Nice. Have you tried a version where the particles have a small atraction/repulsion? (Bonus points for a bar to choose the force.) (1/r^2? can I choose the exponent?)
I was expecting a +/- charge interaction like this as well, but that was just based on my brain's default interpretation of the word particle in the title with this being HN and all. It took a second for my brain to switch to just a visual fx particle system use of the word.
Nonetheless, my default thoughts do not take away from it being a fun visual to zone out to for a bit
it doesn't have to be 3d though. another idea would be to assign mass values to the particles and see if after an amount of time if everything settles down to some sort of orbital track around each other. but either idea moves it from being a relaxing visual into a bit of sciencey simulator that totally changes to the scope of the project
It shouldn't be that complicated. I tried it once with gravity and without limits on the edges. The cluster of stars moved around in 2d space and stars were repeatedly catapulted out, which then disappeared. Maybe you need a super gravity (black hole) in the center to keep it stable.
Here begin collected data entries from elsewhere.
First-principles data

crystal & system & method & remark & result \\
\hline
otherwise clean Si0.5Ge0.5(001)-2×1, strained to the lattice of Si (−2.0%) & reaction H* + H* → H2(g) (recombinative desorption) at the two atoms of one dimer (Ge-H and Ge-H), 2.36 nm² cell & transition-state theory on rev-vdW-DF2//r²SCAN+rVV10 & r2SCAN+rVV10 missed its lab check on barriers; a higher saddle may lie on the way; one random arrangement of the alloy; other bonds change too; the surface rearranged as it relaxed & log k (base 10, s⁻¹), 400 °C 1.2; log k (base 10, s⁻¹), 600 °C 4.1; log k (base 10, s⁻¹), 800 °C 5.9; log k (base 10, s⁻¹), 1000 °C 7.1 \\
hydroxylated alpha-Al$_{2}$O$_{3}$ (0001) surface with 15.3 bridging OH groups per square nanometre & reaction OH* + aniline → NHPh* + H2O (surface group's replacement), 1.37 nm² surface cell & transition-state theory on rev-vdW-DF2//r²SCAN+rVV10 & not checked against measurements; a higher saddle may lie on the way; a lower path may exist; the product isn't quite the equation's; the products lie above the transition state & log10 k$_{ads}$→TS (k in s⁻¹) at 100 °C -20.3; log10 k$_{ads}$→TS (k in s⁻¹) at 200 °C -13.2; log10 k$_{ads}$→TS (k in s⁻¹) at 300 °C -8.6; log10 k$_{ads}$→TS (k in s⁻¹) at 400 °C -5.3 \\
hydroxylated α-cristobalite SiO$_{2}$(101) with 4.9 single silanols per nm² & reaction O-MoCl4* + BEt3 → O-MoEtCl3* + BEt2Cl (ligand swap with a co-reactant; following O-H* + MoCl5 → O-MoCl4* + HCl; the grafted Mo is bonded to one O of the surface), 1.63 nm² surface cell & transition-state theory on HSE06-D3(BJ)//r²SCAN+rVV10 with a ωB97M-V cluster correction & not checked against measurements & log10 k$_{ads}$→TS (k in s⁻¹) at 100 °C -0.2; log10 k$_{ads}$→TS (k in s⁻¹) at 200 °C 2.1; log10 k$_{ads}$→TS (k in s⁻¹) at 300 °C 3.6; log10 k$_{ads}$→TS (k in s⁻¹) at 400 °C 4.6 \\
beta-Si$_{3}$N$_{4}$ (0001) surface, 6.0 NH$_{2}$/nm² + 6.0 NH/nm² & reaction Ru(dmbd)(CO)3 → Ru(dmbd)(CO)2* + CO (neutral ligand's displacement; dmbd = 2,3-dimethylbutadiene), 1.50 nm² surface cell & transition-state theory on rev-vdW-DF2//r²SCAN+rVV10 & not checked against measurements & log10 k$_{ads}$→TS (k in s⁻¹) at 100 °C -8.6; log10 k$_{ads}$→TS (k in s⁻¹) at 200 °C -4.1; log10 k$_{ads}$→TS (k in s⁻¹) at 300 °C -1.2; log10 k$_{ads}$→TS (k in s⁻¹) at 400 °C 0.9 \\
(110) face of silicon capped with hydrogen atoms & reaction SiHCl(g) + H* → SiH2Cl* (insertion in a surface bond) at a surface Si atom, 1.25 nm² surface cell & transition-state theory on ωB97M-V//r²SCAN+rVV10 with a CCSD(T) cluster correction & not checked against measurements & log10 k$_{ads}$→TS (k in s⁻¹) at 800 °C 11.5; log10 k$_{ads}$→TS (k in s⁻¹) at 1000 °C 11.6 \\
otherwise clean AlN(10-10) & reaction H* + H* → H2(g) (recombinative desorption) at two bonded surface atoms (Al-H and N-H), 1.23 nm² cell & transition-state theory on ωB97M-V//r²SCAN+rVV10 & r2SCAN+rVV10 missed its lab check on barriers & log k (base 10, s⁻¹), 1100 °C 6.0; log k (base 10, s⁻¹), 1350 °C 7.1; log k (base 10, s⁻¹), 1600 °C 8.0 \\
Ge(111) surface with each topmost Ge atom bonded to one H atom & etch step (*Ge)3GeF + HF(g) + H2O(g) → (*Ge)2GeF2 + *GeH + H2O(g) (HF breaking the Ge-Ge back bond, with H2O as the proton's relay), 1.25 nm² surface cell & transition-state theory on HSE06-D3(BJ)//r²SCAN+rVV10 with a ωB97M-V cluster correction & r2SCAN+rVV10 missed its lab check on barriers & log10 of the elementary-step rate constant in s⁻¹ from the adsorbed state at T = 25 °C -30.6; log10 of the elementary-step rate constant in s⁻¹ from the adsorbed state at T = 250 °C -12.7; log10 of the elementary-step rate constant in s⁻¹ from the adsorbed state at T = 600 °C -3.1 \\
4H-SiC(000-1) with bilayer-height steps and H termination away from the reaction site & reaction B(CH3)3(g) → B(CH3)2* + CH3* (dissociative adsorption) at two neighbouring atoms of a step's edge (bare Si and bare Si), 2.62 nm² surface cell & transition-state theory on rev-vdW-DF2//r²SCAN+rVV10 & r2SCAN+rVV10 missed its lab check on barriers; a spin crossing wasn't calculated & log10 k$_{ads}$→TS (k in s⁻¹) at 1100 °C 12.1; log10 k$_{ads}$→TS (k in s⁻¹) at 1350 °C 12.3; log10 k$_{ads}$→TS (k in s⁻¹) at 1600 °C 12.4 \\
hydroxylated (001) surface of monoclinic HfO$_{2}$, bearing 7.6 bridging OH groups per square nanometre & reaction O-H* + ZrCp(NMe2)3 → O-Zr(C5H5)(NMe2)2* + HNMe2 (first ligand exchange), 1.06 nm² surface cell & transition-state theory on HSE06-D3(BJ)//r²SCAN+rVV10 & r2SCAN+rVV10 missed its lab check on barriers; a lower path may exist; crowded by its periodic images & log10 k$_{ads}$→TS (k in s⁻¹) at 100 °C 10.3; log10 k$_{ads}$→TS (k in s⁻¹) at 200 °C 10.9; log10 k$_{ads}$→TS (k in s⁻¹) at 300 °C 11.3; log10 k$_{ads}$→TS (k in s⁻¹) at 400 °C 11.6 \\
TiN(111), with a full layer of NH in the places of the next N & reaction N-H* + MoO2Cl2 → N-MoO2Cl* + HCl (first ligand exchange), 0.93 nm² surface cell & transition-state theory on rev-vdW-DF2//r²SCAN+rVV10 & r2SCAN+rVV10 missed its lab check on barriers; a lower path may exist; other bonds change too; the path was followed in a higher electronic state & log10 k$_{ads}$→TS (k in s⁻¹) at 400 °C 3.8 \\
clean Si(001)-2×1, strained by −1.5% in its plane & reaction N (adatom) + Si (top layer) → N (top layer) + Si (adatom) (an adatom's exchange into the top layer), 2.29 nm² cell & transition-state theory on HSE06-D3(BJ)//r²SCAN+rVV10 & not checked against measurements & log k (base 10, s⁻¹), 400 °C 5.4; log k (base 10, s⁻¹), 600 °C 7.2; log k (base 10, s⁻¹), 800 °C 8.3; log k (base 10, s⁻¹), 1000 °C 9.1 \\
NiAl(110) bearing 1.1 Br per nm² on the terrace & etch step *NiBr + *Br → NiBr2(g) (the Ni is an adatom, and takes Br from the terrace), 0.92 nm² surface cell & transition-state theory on RPBE//r²SCAN+rVV10 & not checked against measurements; the products lie above the transition state & base-10 logarithm of the rate constant over the barrier, in s⁻¹, at 25 °C 11.4; base-10 logarithm of the rate constant over the barrier, in s⁻¹, at 250 °C 11.9; base-10 logarithm of the rate constant over the barrier, in s⁻¹, at 600 °C 12.2 \\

From my experiments, you need to flip the velocity if it goes out of bounds, and have a little bit of drag, multiply each vel by 0.9999 each frame.
Otherwise, a few particles being ejected at very high speeds IS realistic... they carry away surplus kinetic energy, which allows the remaining cluster to contract.
And once too much matter has lost too much kinetic energy, it does converge and become a black hole.
The weird thing is that their radius scales proportional with their mass, not volume... so they grow in this weird way where adding a 3 solar mass black to a 3e6 solar mass SMBH causes the SMBH's volume to grow by several, several times the volume taken by the 3e0 BH. It's like black holes force themselves to grow in a straight line internally, but then the entire sphere encompassing that line becomes event horizon, which is probably why there only seems to end up being 1 SMBH per galaxy, they get so big so quickly at the 1e6+ range, that any other BHs drifting around the vicinity get absorbed by the growing EH, which causes the EH to grow more, causing it to absorb more BH... so there's this period where a bunch of relatively tiny, sparse black holes suddenly hit the critical density where the entire region they were all sharing suddenly pops into one huge event horizon that encompasses all the empty space they were sharing previously.